On Saturday, OPEC+ agreed to further speed up oil production hikes for a second consecutive month, raising output in June by 411,000 barrels per day (bpd).
The June increase by eight participants in the OPEC+ group, which includes allies like Russia, will take the total combined hikes for April, May and June to 960,000 bpd. That represents a 44% unwinding of the 2.2 million bpd of various cuts agreed on since 2022, according to Reuters calculations.
“For the producers outside of the OPEC+ group, which is now nearly 60% of global oil supply, the market share gains may have reached a peak if these new barrels are fed into the market and prices move lower,” said Peter McNally, a Third Bridge analyst.
The group could fully unwind its voluntary cuts by the end of October if members do not improve compliance with their production quotas, OPEC+ sources told Reuters.
OPEC+ sources have said Saudi Arabia is pushing OPEC+ to speed up the unwinding of earlier output cuts to punish fellow members Iraq and Kazakhstan for poor compliance with their production quotas.
“The production increase, instigated by Saudi Arabia, is as much about challenging US shale supply as it is to penalize members that have benefited from higher prices while flouting their production limits,” Saxo Bank’s Hansen said.
ING and Barclays have also lowered their Brent crude forecasts following the OPEC+ decision.
Barclays reduced its Brent forecast by USD 4 to USD 66 a barrel for 2025 and by USD 2 to USD 60 for 2026, while ING expects Brent to average USD 65 this year, down from USD 70 previously.
“Expectations of mounting global oil inventories in the coming months given the demand deterioration expected off of the Trump tariffs is tending to accentuate bearish supply-side news,” Jim Ritterbusch, of US energy consultancy Ritterbusch and Associates, said in a note.
Widespread recession fears and weak refined fuel import demand are also weighing on oil prices, said David Wech, chief economist at Vortexa, adding that since mid-February the data analytics firm had noted an approximate 150 million-barrel build in global crude stocks in onshore tanks and on tankers at sea.
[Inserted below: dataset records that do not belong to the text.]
compound; system; method; remark; energy of reaction per attached molecule starting from the unfunctionalised substrate and the gas (negative if downhill) [eV]
clean copper (111) surface; ordered monolayer of the phosphonic acid C12H11O3P (R-PO(OH)2 → RPO3H* + ½ H2, R = biphenyl-4-yl), 5.21 molecules per nm², 2 per cell; optB88-vdW on rev-vdW-DF2 geometries; not checked against measurements; -1.64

crystal	space group	theory	result
InNZr₂	No. 160	DFT-r2SCAN	lowest optical phonon at the zone centre (negative if imaginary) 84.64 cm⁻¹
Ag₄InS₈Y₃	No. 12	DFT-PBEsol	calculated smallest direct gap 0.925 eV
MgPbSe2 (space group P4/mmm)
functional: HSE06
remark: doubtful: it includes the strain energy of another functional's geometry
formation energy per atom: -0.87 eV per atom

## orthorhombic LaTaO4 (#33)
HSE06 hybrid DFT results
computed electronic band gap: 4.91 eV

## trigonal ScHfIrPtSb2 (#156)
r2SCAN+rVV10 results
modulus of rigidity (G): 70 GPa
elastic modulus: 181 GPa

## Rb3As4OBr2Cl4F7 (P1)
HSE06 hybrid DFT results
computed minimum direct band gap: 5.01 eV
computed SOC-corrected band gap: 4.95 eV
crystallographic density Dx: 2.75 g/cm3
E_hull (compound itself excluded from the hull): 22 meV atom⁻¹

## orthorhombic InSbS (#62)
r2SCAN+rVV10 results
crystallographic density Dx: 5.40 g/cm3
E_hull (compound itself excluded from the hull): -16 meV atom⁻¹
E_coh: 3.33 eV/atom

## InSiTe3 (R-3), (0001) surface
r2SCAN+rVV10 results
E_surf: 0.14 J m-2

## trigonal Ca2YS3 (#164)
r2SCAN meta-GGA results
modulus of rigidity (G): 50 GPa
elastic modulus: 122 GPa

## monoclinic AlSb (#8)
r2SCAN+rVV10 results
formation energy from the elements: -0.12 eV/atom
expt.: AlSb (F-43m): formation enthalpy = -50.4 kJ/mol

## CoPd2 (Immm)
r2SCAN meta-GGA results
modulus of rigidity (G): 60 GPa
elastic modulus: 160 GPa

## cubic Ba2AlTaO6 (#225)
DD-RSH-CAM with spin-orbit coupling results
computed DD-RSH-CAM Eg(min. direct) − Eg(fundamental): 0.00 eV

## Fe4Co3Ni (Im-3m)
r2SCAN meta-GGA results
net magnetic moment μ: 2.29 Bohr magnetons per atom

## rhombohedral Au3Si4P4H (#160)
DFT (PBEsol) results
average volume per atom: 19.9 Å³/atom

## tetragonal CoNiSi4 (#141)
r2SCAN meta-GGA results
average volume per atom: 12.6 Å³/atom

## orthorhombic ordered Mg0.5Cd2.5As2 (#73)
HSE06 hybrid DFT results
computed minimum direct band gap: 0.40 eV

## orthorhombic Fe8OsBe6Si9 (#65)
r2SCAN meta-GGA results
modulus of rigidity (G): 174 GPa
elastic modulus: 418 GPa

## trigonal ordered Mg0.5Zn0.5S (#156)
r2SCAN meta-GGA results
B0: 68 GPa

## rhombohedral CaZn2Ti2Nb2O12 (#148)
HSE06 hybrid DFT results
computed minimum direct band gap: 5.06 eV
computed SOC-corrected band gap: 5.05 eV
crystallographic density Dx: 4.81 g/cm3
E_hull (compound itself excluded from the hull): 33 meV atom⁻¹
DFT results

[r²SCAN] Y5Cu2Sb (I4/mcm): volume-normalized absorption cross section of a small nanosphere in water (400–700 nm) = 25 μm²/μm³, volume-normalized absorption cross section of a small nanosphere in water (700–1350 nm) = 6.3 μm²/μm³
[r²SCAN] CaPdAu11 (C2/m): volume-normalized absorption cross section of a small nanosphere in water (400–700 nm) = 24 μm²/μm³, volume-normalized absorption cross section of a small nanosphere in water (700–1350 nm) = 4.3 μm²/μm³
[r²SCAN] CaZr3N4 (P63/mmc): volume-normalized absorption cross section of a small nanosphere in water (400–700 nm) = 33 μm²/μm³, volume-normalized absorption cross section of a small nanosphere in water (700–1350 nm) = 7.4 μm²/μm³
[r²SCAN] Ba2GeSi2 (C2/m): volume-normalized absorption cross section of a small nanosphere in water (400–700 nm) = 15 μm²/μm³, volume-normalized absorption cross section of a small nanosphere in water (700–1350 nm) = 6.6 μm²/μm³
[r²SCAN] Hf3Rh2Zn3 (P-62m): volume-normalized absorption cross section of a small nanosphere in water (400–700 nm) = 16 μm²/μm³, volume-normalized absorption cross section of a small nanosphere in water (700–1350 nm) = 4.0 μm²/μm³
[r2SCAN+rVV10] BaCaCuSb2 (Cmc2_1): volume-normalized absorption cross section of a small nanosphere in water (400–700 nm) = 11 μm²/μm³, volume-normalized absorption cross section of a small nanosphere in water (700–1350 nm) = 10 μm²/μm³
[r²SCAN] Hf5Sn3Se (P6_3/mcm): volume-normalized absorption cross section of a small nanosphere in water (400–700 nm) = 13 μm²/μm³, volume-normalized absorption cross section of a small nanosphere in water (700–1350 nm) = 5.4 μm²/μm³
[r²SCAN] CoAl3 (C2/m): volume-normalized absorption cross section of a small nanosphere in water (400–700 nm) = 8.4 μm²/μm³, volume-normalized absorption cross section of a small nanosphere in water (700–1350 nm) = 4.9 μm²/μm³
[r²SCAN] TaNb6Ge (R-3m): volume-normalized absorption cross section of a small nanosphere in water (400–700 nm) = 13 μm²/μm³, volume-normalized absorption cross section of a small nanosphere in water (700–1350 nm) = 3.3 μm²/μm³
[r²SCAN] Y2MnRu3 (R-3m): volume-normalized absorption cross section of a small nanosphere in water (400–700 nm) = 13 μm²/μm³, volume-normalized absorption cross section of a small nanosphere in water (700–1350 nm) = 3.2 μm²/μm³
[r²SCAN] Co2RuGa3 (P4/mmm): volume-normalized absorption cross section of a small nanosphere in water (400–700 nm) = 18 μm²/μm³, volume-normalized absorption cross section of a small nanosphere in water (700–1350 nm) = 6.2 μm²/μm³
[r²SCAN] Cu8Al2Ge (C2/m): volume-normalized absorption cross section of a small nanosphere in water (400–700 nm) = 20 μm²/μm³, volume-normalized absorption cross section of a small nanosphere in water (700–1350 nm) = 2.9 μm²/μm³
[r²SCAN] SrAuIn5 (P4/mmm): volume-normalized absorption cross section of a small nanosphere in water (400–700 nm) = 13 μm²/μm³, volume-normalized absorption cross section of a small nanosphere in water (700–1350 nm) = 3.1 μm²/μm³
[r²SCAN] NbRh3Al2 (P4/mmm): volume-normalized absorption cross section of a small nanosphere in water (400–700 nm) = 14 μm²/μm³, volume-normalized absorption cross section of a small nanosphere in water (700–1350 nm) = 5.4 μm²/μm³
[r²SCAN] Pd6GeSb2 (P-62m): volume-normalized absorption cross section of a small nanosphere in water (400–700 nm) = 17 μm²/μm³, volume-normalized absorption cross section of a small nanosphere in water (700–1350 nm) = 5.2 μm²/μm³
[r²SCAN] CaPdCuGa (R3m): volume-normalized absorption cross section of a small nanosphere in water (400–700 nm) = 38 μm²/μm³, volume-normalized absorption cross section of a small nanosphere in water (700–1350 nm) = 4.8 μm²/μm³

Oil below USD 50 a barrel could hurt final investment decisions for offshore projects, Girish Saligram, CEO of oilfield services company Weatherford International, said at the Offshore Technology Conference in Houston.
“If we see prices sustain below USD 50 a barrel, I think it could create a little bit of a lull for some of the new final investment decisions,” Saligram said.